▶ _EXERCISE_
Reproduce the full set of records that follow, exactly as shown.

▶ _PROVIDED MATERIAL_
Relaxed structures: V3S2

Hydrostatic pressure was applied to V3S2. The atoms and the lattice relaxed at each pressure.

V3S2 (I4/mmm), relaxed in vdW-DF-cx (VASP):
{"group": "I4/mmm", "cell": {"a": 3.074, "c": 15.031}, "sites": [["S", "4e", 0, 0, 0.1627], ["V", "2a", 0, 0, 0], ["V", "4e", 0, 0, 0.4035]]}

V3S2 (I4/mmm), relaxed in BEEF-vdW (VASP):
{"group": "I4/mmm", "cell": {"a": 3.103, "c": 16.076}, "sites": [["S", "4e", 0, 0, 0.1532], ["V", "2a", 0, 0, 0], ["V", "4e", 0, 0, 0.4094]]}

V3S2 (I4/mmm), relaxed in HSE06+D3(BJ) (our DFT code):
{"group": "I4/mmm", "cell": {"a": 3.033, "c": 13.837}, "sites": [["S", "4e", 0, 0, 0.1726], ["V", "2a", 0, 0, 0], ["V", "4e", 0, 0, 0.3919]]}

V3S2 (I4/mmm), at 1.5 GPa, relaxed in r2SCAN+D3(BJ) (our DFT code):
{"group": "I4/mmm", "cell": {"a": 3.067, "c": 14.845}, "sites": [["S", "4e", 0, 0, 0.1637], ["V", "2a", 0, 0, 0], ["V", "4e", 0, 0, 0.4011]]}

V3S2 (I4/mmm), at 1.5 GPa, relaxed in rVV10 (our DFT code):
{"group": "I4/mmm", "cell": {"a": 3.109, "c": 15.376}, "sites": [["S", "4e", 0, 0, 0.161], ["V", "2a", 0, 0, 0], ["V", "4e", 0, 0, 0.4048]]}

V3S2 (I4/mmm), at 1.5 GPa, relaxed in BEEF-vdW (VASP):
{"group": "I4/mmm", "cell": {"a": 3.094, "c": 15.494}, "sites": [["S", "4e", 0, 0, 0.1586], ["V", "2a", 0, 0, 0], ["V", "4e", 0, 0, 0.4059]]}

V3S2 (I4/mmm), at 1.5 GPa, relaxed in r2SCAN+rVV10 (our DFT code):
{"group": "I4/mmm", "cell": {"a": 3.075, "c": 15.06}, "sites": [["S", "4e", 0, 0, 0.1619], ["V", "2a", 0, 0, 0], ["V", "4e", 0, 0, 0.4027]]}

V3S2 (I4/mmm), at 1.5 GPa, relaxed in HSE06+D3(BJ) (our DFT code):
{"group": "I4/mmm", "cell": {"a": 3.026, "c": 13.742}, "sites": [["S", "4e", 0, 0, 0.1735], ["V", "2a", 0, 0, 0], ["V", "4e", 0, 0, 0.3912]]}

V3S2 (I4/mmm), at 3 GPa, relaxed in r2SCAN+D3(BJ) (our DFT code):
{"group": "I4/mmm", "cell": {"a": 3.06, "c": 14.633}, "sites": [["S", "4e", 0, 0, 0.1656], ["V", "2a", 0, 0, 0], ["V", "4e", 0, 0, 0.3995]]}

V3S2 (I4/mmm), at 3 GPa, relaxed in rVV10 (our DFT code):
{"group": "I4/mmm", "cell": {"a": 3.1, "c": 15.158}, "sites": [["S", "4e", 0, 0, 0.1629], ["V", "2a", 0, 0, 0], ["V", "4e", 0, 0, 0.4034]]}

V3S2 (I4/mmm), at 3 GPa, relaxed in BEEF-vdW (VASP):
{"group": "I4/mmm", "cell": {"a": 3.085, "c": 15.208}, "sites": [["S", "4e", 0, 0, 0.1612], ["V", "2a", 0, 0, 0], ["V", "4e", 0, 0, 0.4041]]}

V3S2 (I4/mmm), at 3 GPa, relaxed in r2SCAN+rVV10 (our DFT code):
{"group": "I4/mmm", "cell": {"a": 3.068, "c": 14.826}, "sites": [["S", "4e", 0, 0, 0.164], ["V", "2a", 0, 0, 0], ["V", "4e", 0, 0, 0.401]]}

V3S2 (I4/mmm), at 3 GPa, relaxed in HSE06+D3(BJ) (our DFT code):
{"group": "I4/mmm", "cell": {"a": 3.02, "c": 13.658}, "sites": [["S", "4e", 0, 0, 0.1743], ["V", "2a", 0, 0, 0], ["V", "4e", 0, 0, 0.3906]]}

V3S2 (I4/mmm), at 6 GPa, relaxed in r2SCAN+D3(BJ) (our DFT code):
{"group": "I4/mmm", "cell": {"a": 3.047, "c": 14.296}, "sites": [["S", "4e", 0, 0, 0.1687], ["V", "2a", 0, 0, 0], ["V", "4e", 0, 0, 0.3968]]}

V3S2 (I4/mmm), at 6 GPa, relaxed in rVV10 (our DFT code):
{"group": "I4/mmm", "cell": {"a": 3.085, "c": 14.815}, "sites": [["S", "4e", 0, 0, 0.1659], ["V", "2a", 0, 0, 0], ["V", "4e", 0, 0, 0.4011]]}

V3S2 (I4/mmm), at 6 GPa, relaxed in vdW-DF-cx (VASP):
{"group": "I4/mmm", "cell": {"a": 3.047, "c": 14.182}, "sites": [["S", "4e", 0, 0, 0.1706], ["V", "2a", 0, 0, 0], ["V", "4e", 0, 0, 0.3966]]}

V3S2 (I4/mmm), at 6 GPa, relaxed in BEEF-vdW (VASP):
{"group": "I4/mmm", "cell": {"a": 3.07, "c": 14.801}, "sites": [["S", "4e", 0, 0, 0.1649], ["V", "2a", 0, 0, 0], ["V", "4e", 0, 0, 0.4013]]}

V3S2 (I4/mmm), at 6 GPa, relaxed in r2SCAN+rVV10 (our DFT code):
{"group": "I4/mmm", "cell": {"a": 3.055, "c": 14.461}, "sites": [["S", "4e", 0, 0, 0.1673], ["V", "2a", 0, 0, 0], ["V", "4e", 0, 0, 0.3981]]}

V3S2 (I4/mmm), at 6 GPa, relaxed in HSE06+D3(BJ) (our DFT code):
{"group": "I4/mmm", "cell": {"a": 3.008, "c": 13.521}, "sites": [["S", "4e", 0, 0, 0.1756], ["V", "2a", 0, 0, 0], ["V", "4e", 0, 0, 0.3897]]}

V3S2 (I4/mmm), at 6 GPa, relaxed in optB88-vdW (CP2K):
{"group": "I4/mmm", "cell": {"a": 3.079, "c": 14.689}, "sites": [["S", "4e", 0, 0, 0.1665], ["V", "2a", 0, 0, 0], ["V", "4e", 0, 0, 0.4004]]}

▶ _RESULT_
Relaxed structures: V3S2

Hydrostatic pressure was applied to V3S2. The atoms and the lattice relaxed at each pressure.

V3S2 (I4/mmm), relaxed in vdW-DF-cx (VASP):
{"group": "I4/mmm", "cell": {"a": 3.074, "c": 15.031}, "sites": [["S", "4e", 0, 0, 0.1627], ["V", "2a", 0, 0, 0], ["V", "4e", 0, 0, 0.4035]]}

V3S2 (I4/mmm), relaxed in BEEF-vdW (VASP):
{"group": "I4/mmm", "cell": {"a": 3.103, "c": 16.076}, "sites": [["S", "4e", 0, 0, 0.1532], ["V", "2a", 0, 0, 0], ["V", "4e", 0, 0, 0.4094]]}

V3S2 (I4/mmm), relaxed in HSE06+D3(BJ) (our DFT code):
{"group": "I4/mmm", "cell": {"a": 3.033, "c": 13.837}, "sites": [["S", "4e", 0, 0, 0.1726], ["V", "2a", 0, 0, 0], ["V", "4e", 0, 0, 0.3919]]}

V3S2 (I4/mmm), at 1.5 GPa, relaxed in r2SCAN+D3(BJ) (our DFT code):
{"group": "I4/mmm", "cell": {"a": 3.067, "c": 14.845}, "sites": [["S", "4e", 0, 0, 0.1637], ["V", "2a", 0, 0, 0], ["V", "4e", 0, 0, 0.4011]]}

V3S2 (I4/mmm), at 1.5 GPa, relaxed in rVV10 (our DFT code):
{"group": "I4/mmm", "cell": {"a": 3.109, "c": 15.376}, "sites": [["S", "4e", 0, 0, 0.161], ["V", "2a", 0, 0, 0], ["V", "4e", 0, 0, 0.4048]]}

V3S2 (I4/mmm), at 1.5 GPa, relaxed in BEEF-vdW (VASP):
{"group": "I4/mmm", "cell": {"a": 3.094, "c": 15.494}, "sites": [["S", "4e", 0, 0, 0.1586], ["V", "2a", 0, 0, 0], ["V", "4e", 0, 0, 0.4059]]}

V3S2 (I4/mmm), at 1.5 GPa, relaxed in r2SCAN+rVV10 (our DFT code):
{"group": "I4/mmm", "cell": {"a": 3.075, "c": 15.06}, "sites": [["S", "4e", 0, 0, 0.1619], ["V", "2a", 0, 0, 0], ["V", "4e", 0, 0, 0.4027]]}

V3S2 (I4/mmm), at 1.5 GPa, relaxed in HSE06+D3(BJ) (our DFT code):
{"group": "I4/mmm", "cell": {"a": 3.026, "c": 13.742}, "sites": [["S", "4e", 0, 0, 0.1735], ["V", "2a", 0, 0, 0], ["V", "4e", 0, 0, 0.3912]]}

V3S2 (I4/mmm), at 3 GPa, relaxed in r2SCAN+D3(BJ) (our DFT code):
{"group": "I4/mmm", "cell": {"a": 3.06, "c": 14.633}, "sites": [["S", "4e", 0, 0, 0.1656], ["V", "2a", 0, 0, 0], ["V", "4e", 0, 0, 0.3995]]}

V3S2 (I4/mmm), at 3 GPa, relaxed in rVV10 (our DFT code):
{"group": "I4/mmm", "cell": {"a": 3.1, "c": 15.158}, "sites": [["S", "4e", 0, 0, 0.1629], ["V", "2a", 0, 0, 0], ["V", "4e", 0, 0, 0.4034]]}

V3S2 (I4/mmm), at 3 GPa, relaxed in BEEF-vdW (VASP):
{"group": "I4/mmm", "cell": {"a": 3.085, "c": 15.208}, "sites": [["S", "4e", 0, 0, 0.1612], ["V", "2a", 0, 0, 0], ["V", "4e", 0, 0, 0.4041]]}

V3S2 (I4/mmm), at 3 GPa, relaxed in r2SCAN+rVV10 (our DFT code):
{"group": "I4/mmm", "cell": {"a": 3.068, "c": 14.826}, "sites": [["S", "4e", 0, 0, 0.164], ["V", "2a", 0, 0, 0], ["V", "4e", 0, 0, 0.401]]}

V3S2 (I4/mmm), at 3 GPa, relaxed in HSE06+D3(BJ) (our DFT code):
{"group": "I4/mmm", "cell": {"a": 3.02, "c": 13.658}, "sites": [["S", "4e", 0, 0, 0.1743], ["V", "2a", 0, 0, 0], ["V", "4e", 0, 0, 0.3906]]}

V3S2 (I4/mmm), at 6 GPa, relaxed in r2SCAN+D3(BJ) (our DFT code):
{"group": "I4/mmm", "cell": {"a": 3.047, "c": 14.296}, "sites": [["S", "4e", 0, 0, 0.1687], ["V", "2a", 0, 0, 0], ["V", "4e", 0, 0, 0.3968]]}

V3S2 (I4/mmm), at 6 GPa, relaxed in rVV10 (our DFT code):
{"group": "I4/mmm", "cell": {"a": 3.085, "c": 14.815}, "sites": [["S", "4e", 0, 0, 0.1659], ["V", "2a", 0, 0, 0], ["V", "4e", 0, 0, 0.4011]]}

V3S2 (I4/mmm), at 6 GPa, relaxed in vdW-DF-cx (VASP):
{"group": "I4/mmm", "cell": {"a": 3.047, "c": 14.182}, "sites": [["S", "4e", 0, 0, 0.1706], ["V", "2a", 0, 0, 0], ["V", "4e", 0, 0, 0.3966]]}

V3S2 (I4/mmm), at 6 GPa, relaxed in BEEF-vdW (VASP):
{"group": "I4/mmm", "cell": {"a": 3.07, "c": 14.801}, "sites": [["S", "4e", 0, 0, 0.1649], ["V", "2a", 0, 0, 0], ["V", "4e", 0, 0, 0.4013]]}

V3S2 (I4/mmm), at 6 GPa, relaxed in r2SCAN+rVV10 (our DFT code):
{"group": "I4/mmm", "cell": {"a": 3.055, "c": 14.461}, "sites": [["S", "4e", 0, 0, 0.1673], ["V", "2a", 0, 0, 0], ["V", "4e", 0, 0, 0.3981]]}

V3S2 (I4/mmm), at 6 GPa, relaxed in HSE06+D3(BJ) (our DFT code):
{"group": "I4/mmm", "cell": {"a": 3.008, "c": 13.521}, "sites": [["S", "4e", 0, 0, 0.1756], ["V", "2a", 0, 0, 0], ["V", "4e", 0, 0, 0.3897]]}

V3S2 (I4/mmm), at 6 GPa, relaxed in optB88-vdW (CP2K):
{"group": "I4/mmm", "cell": {"a": 3.079, "c": 14.689}, "sites": [["S", "4e", 0, 0, 0.1665], ["V", "2a", 0, 0, 0], ["V", "4e", 0, 0, 0.4004]]}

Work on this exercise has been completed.